Twenty years after Bosnia and Rwanda, it is clear that political choices matter. Bosnia’s experience suggests that ethno-federalism freezes existing ethnic divisions and promotes corruption, which stymies economic growth.In Rwanda, the Rwandan Patriotic Front (RPF) and its leader President Paul Kagame, whose military victory ended the 1994 genocide, dominate politics. Ethnic groups are constitutionally prohibited from organizing as political parties, which has prevented ethnic polarization. 64 percent of its parliamentarians are female, which is widely linked to the promotion of gender equality. Although the International Criminal Tribunal for Rwanda has faced criticism for its failure to address crimes committed by the RPF, community courts have tried hundreds of thousands of genocide suspects in the past decade in a historically unprecedented grassroots effort at reconciliation. Its political stability and effective provision of public goods have created one of Africa’s best business environments, and in a region marred by poverty and armed conflict it stands out as a socio-economic success story.
Twenty years after Bosnia and Rwanda, it is clear that political choices matter.
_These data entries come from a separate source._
Calculated properties

rVV10 gives alpha-SeO2 ([110]–[001] shear strain: +1.5%) a calculated smallest valence-to-conduction band gap at the same k-point of 3.447 eV.

GW (G₀W₀@r2SCAN) gives tetragonal In2AgAsS2 (space group I-4m2) a calculated smallest valence-to-conduction band gap at the same k-point of 0.599 eV.

HSE predicts that tetragonal ordered Mg0.5Zn0.5Se (space group P-4m2) (P = 1 GPa) has a calculated smallest valence-to-conduction band gap at the same k-point of 2.995 eV.

GGA-PBEsol predicts that SrCa2O3 (space group P-3m1) (at 4 GPa) has a calculated smallest valence-to-conduction band gap at the same k-point of 3.518 eV.

GGA-PBEsol predicts that CaTlO6I (space group P312) has a calculated smallest valence-to-conduction band gap at the same k-point of 1.774 eV.

HSE predicts that rhombohedral Au3RbSi (space group R3m) (under biaxial strain of +1.5% in the (11-20) plane, other dimensions fixed) has a calculated smallest valence-to-conduction band gap at the same k-point of 0.358 eV, an energy difference ΔE with respect to the unstrained lattice of 4.273 meV per atom and an avg. in-plane stress (+ = tension) of 1.851 GPa.

Experiment gives Li2ZrO3 (C2/c) a smallest direct gap of 5.5 eV (powder, UV-vis diffuse reflectance). HSE predicts that Li2ZrO3 (space group C2/c) has a calculated smallest valence-to-conduction band gap at the same k-point of 6.377 eV.

HSE gives cubic InAuHf (space group F-43m) a calculated smallest valence-to-conduction band gap at the same k-point of 1.189 eV and an orientationally averaged effective hole mass (harmonic average) of 0.497 m_e.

DFT results

At the r²SCAN level, Ca<sub>3</sub>Sn<sub>5</sub> (Cmcm, No. 63) shows a density of 5.236 g/cm³, a mean distance to the nearest neighbour of 3.110 Å, a lattice constant a of 10.32 Å, a lattice constant b of 8.315 Å, a lattice constant c of 10.55 Å and a mean distance from Ca to its 9 nearest neighbours of 3.391 Å.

Bosnia’s experience suggests that ethno-federalism freezes existing ethnic divisions and promotes corruption, which stymies economic growth. Even if there existed no feasible alternative to Dayton in 1995, the system should have been designed to incentivize reform by including lower thresholds for decision-making and by linking aid to reform. Today the Dayton system has become engrained and Bosnia has become a cautionary tale demonstrating the pitfalls of overambitious, externally driven nation-building. In contrast, Rwanda’s efforts to move beyond ethno-politics and its commitment to investing in infrastructure and human capital show that forward-looking choices can make a huge positive difference regarding a war-torn country’s recovery. However, Rwanda’s government still needs to show that it is able to build not only effective but also increasingly inclusive political institutions. Otherwise, the country’s social contract—prosperity in return for largely unrestrained political power for the RPF—will remain fragile.
Finally, there are important lessons for the international community’s efforts to assist countries during post-conflict recoveries. In the absence of effective political systems and the presence of moderate levels of corruption, international aid tends to be a curse rather than a remedy. International agencies should pay more attention to the creation of sustainable and accountable institutions in post-conflict societies, which enable severely war-torn countries to chart their own path to recovery.
The future holds significant challenges for both Bosnia and Rwanda: In Bosnia, polarized ethnic groups must find the political will to reform their nation’s dysfunctional constitution. In Rwanda, Kagame’s last constitutionally mandated term ends in 2017, and the architect of the country’s miraculous recovery will have to demonstrate that he is willing to allow a transition to a system that guarantees political freedom and human rights. The international community could help in both cases by linking future aid to meaningful political reform. If both countries fail on these crucial tasks, the third decade of their post-genocide recovery is likely to see the reemergence of ethnically-driven violence. Should they succeed, however, each could usher in a new decade of peace and prosperity.